Françoise Vergès , Chair of Global South(s) at the Collège d'études mondiales in Paris, part of the Fondation Maison des sciences de l'homme. She was a feminist and antiracist journalist and editor in the 1980s, before doing her BA and PhD in the United States (PhD in Political Theory at University of California/Berkeley). Her areas of research are: postcolonial studies, South-South exchanges, coloniality and independence policies, feminism, etc. She regularly works with artists, produces exhibitions, is the author of documentary films on Maryse Condé and Aimé Césaire. She was project advisor for Documenta 11 in 2002 and the Triennale de Paris in 2011. Her publications include: Le ventre des femmes. Capitalisme, racialisation, féminisme , Albin Michel, Paris, 2017; Exposer l'esclavage: méthodologies et pratiques ( Exposing slavery: methodologies and practices ), Africultures, Paris, 2013; L'Homme prédateur. Ce que nous enseigne l'esclavage sur notre temps ( Predatory humans. What slavery tells us about our era ), Albin Michel, Paris, 2011; Ruptures postcoloniales ( Post-colonial rupture ), with Nicolas Bancel, Florence Bernault, Pascal Blanchard, Ahmed Boubakeur and Achille Mbembe, La Découverte, Paris, 2010.
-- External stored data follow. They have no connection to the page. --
First-principles data

* CaMg3O8 (space group R-3, No. 148), substitutional strontium impurity at the magnesium site, on 1 of 12 sublattice sites: PET-OMAD-S+D3(BJ) (machine-learned potential) substitutional energy -0.1 eV
* Hf2S2SeTe (space group P3m1, No. 156), substitutional chlorine impurity at the tellurium site, on 1 of 4 sublattice sites: rev-vdW-DF2 (remark: doubtful: it includes the strain energy of another functional's geometry) substitutional energy -1.2 eV
* In3AlN4 (space group Cm, No. 8), substitutional silicon impurity at the nitrogen site (site 3 of 4), on 1 of 16 sublattice sites: DFT-r2SCAN (remark: doubtful: it includes the strain energy of another functional's geometry) substitutional energy 4.3 eV
* Co3NiSi8 (space group I4/mmm, No. 139), substitutional iron impurity at the nickel site, on 1 of 4 sublattice sites: SevenNet-0 (machine-learned potential) substitutional energy 0.0 eV
* Ga3AlAs4 (space group P-4m2, No. 115), substitutional iron impurity at the gallium site (site 2 of 2), biaxial ε_∥ = +1% on (001), doping level 1/12: DFT-PBEsol substitutional energy 2.0 eV
* Ti3CN2 (space group P-1, No. 2), substitutional arsenic impurity at the nitrogen site (site 3 of 3), on 1 of 12 sublattice sites: PET-MAD-S 1.6 (machine-learned potential) substitutional energy 4.8 eV
* SnSi3 (space group R3m), As substituting for Si (next to 3 Si and 1 Sn), under +3% of biaxial strain in the (0001) plane ({111} on the underlying cubic axes), 1 in 21: DFT (LDA) (remark: doubtful: it includes the strain energy of another functional's geometry) substitutional energy 0.1 eV
* WMoTe4 (space group P-6m2, No. 187), substitutional iron impurity at the tungsten site, on 1 of 4 sublattice sites: vdW-DF-cx (remark: doubtful: it includes the strain energy of another functional's geometry) substitutional energy 0.9 eV
* Zn3Al2SnO8 (space group Cm, No. 8), substitutional gallium impurity at the aluminum site (site 2 of 2), on 1 of 4 sublattice sites: DFT-PBEsol substitutional energy 2.8 eV
* Sc (space group Fm-3m), Ag substituting for Sc, 1 in 27: optB88-vdW (remark: doubtful: it includes the strain energy of another functional's geometry) substitutional energy -0.2 eV
* Zn3P2S8 (space group P-4n2, No. 118), substitutional aluminum impurity at the zinc site (site 2 of 2), on 1 of 6 sublattice sites: DFT-PBE substitutional energy 0.8 eV
* InAlPSb (space group Pmm2), Ge substituting for P, 1 in 8: DFT-PBE (remark: doubtful: it includes the strain energy of another functional's geometry) substitutional energy 1.1 eV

First-principles data

Calculations on ZrSeH2 (space group #160) with AM05 yield a volume of 12.0 Å³ per atom.
With PET-OMAD-S (machine-learned potential), we obtain for CsNaSe (space group #187) a bulk modulus of 18 GPa.
Calculations on Ta6Zn2AlIn3 (space group I4mm) with PET-OMAD-S (machine-learned potential) (remark: without LO-TO splitting) yield a highest zone-center phonon of 268 cm⁻¹.
Calculations on Si3CGe2 (space group #119) (-3.6% strain along the [110] axis, no transverse cell relaxation) with PET-OMAD-S (machine-learned potential) yield a lowest optical phonon at the zone centre (negative if imaginary) of 86.77 cm⁻¹.
With r²SCAN, we obtain for ScAgO2 (space group #194) (under 16 GPa pressure) a lattice constant a of 3.082 Å, a lattice constant c of 12.21 Å, a density of 6.108 g/cm³, a mean distance to the nearest neighbour of 2.027 Å, a shortest distance from Ag to its first shell of neighbours of 2.015 Å and a longest distance from Ag to its first shell of neighbours of 2.015 Å.
Calculations on zinc-blende InP (space group F-43m) (+3.6% shear strain between [001] and [110]) with HSE yield a theoretical band gap of 1.23 eV. In experiments on unstrained InP (zincblende, F-43m), the band gap is 1.34 eV (300 K, direct).
With rev-vdW-DF2, we obtain for HfPt2Ni (space group #139) a volume of 15.2 Å³ per atom.
With LDA, we obtain for Au2GeSiS4 (space group Fmm2) an electron effective mass of 0.52 electron masses.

Bi7Zn16GaV8O48 (space group P1); DFT (r2SCAN); volume 12.9 Å³ per atom
LiVN2 (space group Pna21); DFT (r2SCAN); volume 11.2 Å³ per atom
Ag8Cd4SnSi3Te8Se8 (space group C2); r2SCAN+rVV10; volume 28.4 Å³ per atom
Tb2ZrAl9 (space group P4/mmm); DFT (r2SCAN); volume 18.4 Å³ per atom
PdGeTe4 (space group P2/m); r2SCAN+rVV10; volume 25.5 Å³ per atom
Sr8AlHf7N16 (space group C2/m); r2SCANh; volume 14.1 Å³ per atom
NiAs-type ZrTe (space group P63/mmc); r2SCAN+D4; volume 23.9 Å³ per atom [experiment: volume 22.75 Å³/atom (diffraction)]
CrZrVTe4 (space group Cm); DFT (r2SCAN); volume 26.5 Å³ per atom
HfSn9O20 (space group C2/m); DFT (r2SCAN); volume 12.2 Å³ per atom
Pr2N (space group R-3m); DFT (r2SCAN); volume 25.3 Å³ per atom
MgPd2Ag (space group Fm-3m); DFT (r2SCAN); volume 15.8 Å³ per atom
MnCo2Al8 (space group Cmmm); DFT (r2SCAN); volume 16.3 Å³ per atom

Simulation summary

crystal	space group	case	theory	remark	result
Ba1 Ca1 Si1	Pnma, No. 62	-	PBEsol	-	atomic volume 31.7 Å³ per atom
Au4 Ga3 Y2 Zn1	C222, No. 21	point defect Pd_{Au} (site 2 of 3), 1 in 12	PBEsol	-	substitution energy -0.51 eV
Mg1 Ni4 Zn1	F-43m, No. 216	point defect Bᵢ×, 24-atom cell, from the pure elements	LDA	doubtful: it includes the strain energy of another functional's geometry	defect formation energy 0.59 eV
FeCo3Ni3	R3m	-	r2SCAN	-	calculated VBM–CBM gap 0.00 eV
Cu3 Ni1 Pt1(010) slab	Imm2, No. 44	3.5 Å film	HSE06	doubtful	electron work function 4.46 eV
Cd1 Cs3 H5	I4/mcm, No. 140	point defect Al_{Cd}, 1 in 4	r2SCAN	-	calculated maximum gap around the Fermi energy 2.829 eV; calculated gap between the highest occupied and lowest unoccupied levels 0.000 eV
MnCO₃ (manganous carbonate)	P2/c, No. 13	point defect B_{C}, 1 in 6	HSE06	not the ground state	calculated maximum gap around the Fermi energy 1.981 eV; calculated gap between the highest occupied and lowest unoccupied levels 1.337 eV; net spin magnetisation per cell 29 μB; largest atomic spin magnetic moment 4.483 μB
Nb3Ru	Fm-3m	Mo substituting for Nb (next to 8 Nb), 1 in 24	HSE06	-	substitution energy -0.36 eV
Al1 Ga1 Sc1 Zn1	Pmmm, No. 47	point defect Al_{Sc}×, 32-atom cell, from the pure elements	r2SCAN	-	defect formation energy 2.92 eV
AlSbO4	Pnc2	-	r2SCAN	-	average electron effective mass 0.33 m_0
TaV2Mn3	P4/mmm	neutral Ta-on-V antisite, 24-atom cell, from the pure elements	r²SCAN+rVV10	-	defect formation energy 0.23 eV
Pb2 S1 Se1	-	2D slab	LDA	doubtful	E_vac − E_CBM 3.33 eV
Al4 Rh3	R-3m, No. 166	point defect V_{Rh}× (11-fold site), 28-atom cell	PBEsol+DMFT	-	largest lasting magnetic moment of any d shell in the paramagnetic regime 0.047 μB; largest instantaneous d-shell moment m_inst 1.118 μB
Cr2 K1 Li2 Na1 Se8 Ti2	C2/m, No. 12	-	SevenNet-0 (machine-learned potential)	-	enthalpy of formation -1.01 eV per atom
C6 Nb1 Ta5	P-3m1, No. 164	point defect Mo_{Nb}, 1 in 4	r2SCAN	-	substitution energy 1.58 eV
Se2 Te3 Zn5	C2, No. 5	-	WC	-	average electron effective mass 0.09 m_0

Computed values

## TiNiSi2 (space group P4/nmm), (100) surface, 10.7 Å film
r²SCAN+rVV10 results
work function φ: 4.58 eV

## TlInBr3 (space group No. 146), Pb atom occupying an In lattice site (site 2 of 2), 1 in every 6 substituted
DFT-PBEsol results
remark: doubtful: the moment doesn't fit the electron count, so bands are partly filled on this k-mesh
net μ_spin per cell: 0.556 μ_B
maximum site-projected spin moment: 0.108 μ_B

## V2CoNiSi2(11-20) surface (space group No. 166), 3.8 Å slab
DFT-r2SCAN results
remark: doubtful
DOS near EF (about ±0.2 eV): 0.724 states/eV per atom
spin polarization P close to the Fermi level: 30.26 %
maximum site-projected spin moment: 2.009 μ_B

## Cs2Pd3S4(110) surface (space group No. 69), 5.4 Å slab
PET-OMat-S (machine-learned potential) results
γ_surf: 0.57 J m⁻²

## MgZr3Pt2PdIn2 (space group Cm), neutral In-on-Zr antisite (13-fold site), 27-atom cell, from the pure elements
r²SCAN+SOC results
remark: doubtful: it includes the strain energy of another functional's geometry
energy of formation: 1.35 eV

## Al2TeSe4 (space group No. 87), Cl atom occupying a Se lattice site, 1 in every 16 substituted
LMBJ results
net μ_spin per cell: 1 μ_B
maximum site-projected spin moment: 0.418 μ_B

## ScRhAs (space group No. 157), P atom occupying an As lattice site (next to 6 Rh and 3 Sc), 1 in every 9 substituted
DFT (LDA) results
remark: doubtful: it includes the strain energy of another functional's geometry
substitution energy: -0.72 eV

## TaMo3S4Se4 (space group No. 6), nanosheet, number of layers: 1
HSE06+D3(BJ) results
DOS near EF (about ±0.2 eV): 0.178 states/eV per atom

Simulation summary

With PBE, we obtain for a two-dimensional crystal of BiAsSe2Te (biaxially strained in plane by +1%) a conduction-band effective mass of 0.09 mₑ.
Calculations on monoclinic In6Ga2Te3Se5 [Pm] (-2% isotropic strain within the (001) plane) with HSE06@PBE yield a calculated minimum vertical band gap of 0.964 eV.
With PBE+D3(BJ), we obtain for hexagonal BiTeCl (bismuth tellurium chloride) [P6_3mc] (+1.5% isotropic strain within the (0001) plane) an atomic volume of 32.8 Å³/atom.
With PBEsol, we obtain for orthorhombic Pb3HfNb2O9 [Cmmm] (-1% isotropic strain within the (001) plane) an atomic volume of 13.2 Å³/atom.
With PBE, we obtain for monoclinic CoPdGeSi [Pm] an atomic volume of 14.1 Å³/atom.
Calculations on tetragonal K2NaMnF6 [I4/mmm] (+2.4% isotropic strain within the (001) plane) with MACE-MPA-0 (machine-learned potential) yield an atomic volume of 16.0 Å³/atom.
With LDA, we obtain for tetragonal CoNi4Si10 [I4/mmm] (-1% isotropic strain within the (001) plane) a mean density of states in a window of roughly ±0.4 eV centred on EF of 0.250 states/eV per atom.
Calculations on cubic Ag (metallic silver) [Fm-3m] with PBEsol yield a mean density of states in a window of roughly ±0.2 eV centred on EF of 0.276 states/eV per atom and an average electron speed at the Fermi level of 13.87 10⁵ m/s.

Calculated properties

compound	space group	method	mean atomic volume [Å3/atom]	measured
Li2ZrTeO6	R3	SevenNet-0 (machine-learned potential)	11.2	volume 10.70 Å³/atom (diffraction)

Luisa Ziaja is an art historian, writer, and curator. She has been curator for contemporary art at the Österreichische Galerie Belvedere Vienna since 2013 and co-director of the postgraduate program in exhibition theory and practice ecm – educating/curating/managing at the University of Applied Arts Vienna since 2006. She was a lecturer at Zurich University of the Arts, Technical University Vienna, Academy of Fine Arts Vienna and Vienna Artschool and is part of the board of the discursive platform schnittpunkt – exhibition theory & practice. In her curatorial and discursive practice, she deals with the relation between contemporary art, society, and politics (of history) as well as with the histories and theories of exhibiting. She is the author and co-editor of numerous exhibition catalogues as well as anthologies on contemporary art, curating, and art and exhibition theory, among others the publishing series curating. ausstellungstheorie & praxis at Edition Angewandte/de Gruyter, Berlin/Boston and Handbuch. Ausstellungstheorie und –praxis , Vienna/Cologne/Weimar: Böhlau/UTB, 2013.